Look at it from a hacker's point of view, you can guarantee that any large corporation or government you want to target will be running windows/ie/msoffice on all their desktops... This is very useful for a hacker, you need 1 exploit, 1 backdoor and 1 skillset.
By contrast, if you couldn't be sure wether your victims ran windows, linux, bsd, mac or whatever else and couldn't be sure if they ran firefox, chrome or opera your attacks become much more difficult. You have to discover what your targets run first, and then look for exploits knowing full well that any exploits you develop will only target a small percentage of your targets.
And from the targets standpoint, having no choice but to use windows/ie is a very bad state because even if unpatched 0day exploits are everywhere, there is very little you can do about it. If you have the freedom to choose your software then it becomes easy to switch if one vendor is failing to fix issues and you can choose the software which best suits you rather than having no choice...
Do you really think google would have been using IE if they had any choice?
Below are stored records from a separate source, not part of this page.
Computed values

Calculations on Cd on the Nb site (5-fold site) in Ba2Nb5O9 [P4/mmm] (1 out of 10) with rev-vdW-DF2 yield a density of states within about 0.4 eV of the Fermi level of 0.192 states/eV per atom.
Calculations on Hf on the Sc site in Sc2CrSbO8 [Cmmm] (1 out of 8) with N12 yield a calculated gap between filled and empty levels of 0.000 eV.
With DFT (PBEsol), we obtain for monoclinic NiCo2Se4 [C2/m] a density of states within about 0.2 eV of the Fermi level of 0.644 states/eV per atom.
With EAM (force field), we obtain for Pd8Ag [I4/mmm] (remark: without LO-TO splitting) a highest zone-center phonon frequency of 185 cm-1.
With PBEsol+SOC, we obtain for MnPt2Al4 [R-3m] a density of states within about 0.2 eV of the Fermi level of 0.684 states/eV per atom, a largest spin moment on one atom of 2.045 μB and a largest orbital moment on one atom, in size of 0.055 μB.
Calculations on As on the C site in B6C [R-3m] (1 out of 8) with r2SCAN meta-GGA yield a lattice constant a of 5.592 Å, a lattice constant c of 12.15 Å, a mean distance from the doped site to its 3 nearest neighbours of 1.935 Å and a change in volume per atom of 1.355 %.
With PET-OMat-S (machine-learned potential), we obtain for Pd4Ni2Pt3 [Fmm2] a formation energy of -0.03 eV/atom.
Calculations on Tl2PtCl4Br2(101) [I4/mmm] (film 5.7 angstroms in thickness) with HSE06 hybrid DFT yield a mean distance to the nearest neighbour of 2.559 Å, a distance between the film's outermost nuclei of 3.011 Å and a shortest distance between two atoms of 2.323 Å.
Calculations on ordered SbBiSe1.5Te1.5 [Cm] with rev-vdW-DF2 yield a volume of 30.8 Å³/atom.
With PET-OMAD-S (machine-learned potential), we obtain for Nb3WMo2(001) [Imma] (film 13.6 angstroms in thickness) a surface energy of 2.79 J/m2.
With DFT-LDA, we obtain for the (11-20) surface of PdAuNiSn2 [P3m1] (4.4 Å film) a work function of 4.72 eV.
Calculations on a neutral Cu interstitial defect in SrSiV2O8 [P-3] (36 atoms per supercell) with DFT (PBEsol) yield a net spin moment of the cell of 1 μB.
With PET-MAD-S 1.6 (machine-learned potential), we obtain for Bi on the Al site (site 1 of 2) in D022 TaAl3 (1 out of 27) a substitution energy of 3.40 eV.
Calculations on Ag on the Hg site in ordered Mg0.5Hg0.5SiP2 [I-4] (1 out of 5) with r2SCAN meta-GGA yield a substitution energy of 0.67 eV.
With AM05, we obtain for a neutral Ir antisite on the Si site in Ir3NiSi2 [P-4m2] (24 atoms per supercell) a density of states within about 0.4 eV of the Fermi level of 0.674 states/eV per atom.
With r2SCAN meta-GGA, we obtain for a neutral Ti monovacancy (14-fold site) in ordered TiNiCuIn0.5Al0.5 [P-4m2] (32 atoms per supercell) a mean outward shift of the defect site's first shell of neighbours of 0.021 Å and a largest shift of a host atom of 0.136 Å.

They make their own browser which is a lot better, there has to be some proprietary apps locking them to ie.
If you're that sort of hacker you're in luck in the UK, all the councils I've worked for here in the last 7 years are using the Win XP/IE6 combo for their apps for Housing and Social Services, and no end in sight. Their excuse is they have hardware firewalls in place.
Some only upgraded a few years ago from Win95.
There are a few open-source solutions at the back end but the desktops and email are all MS.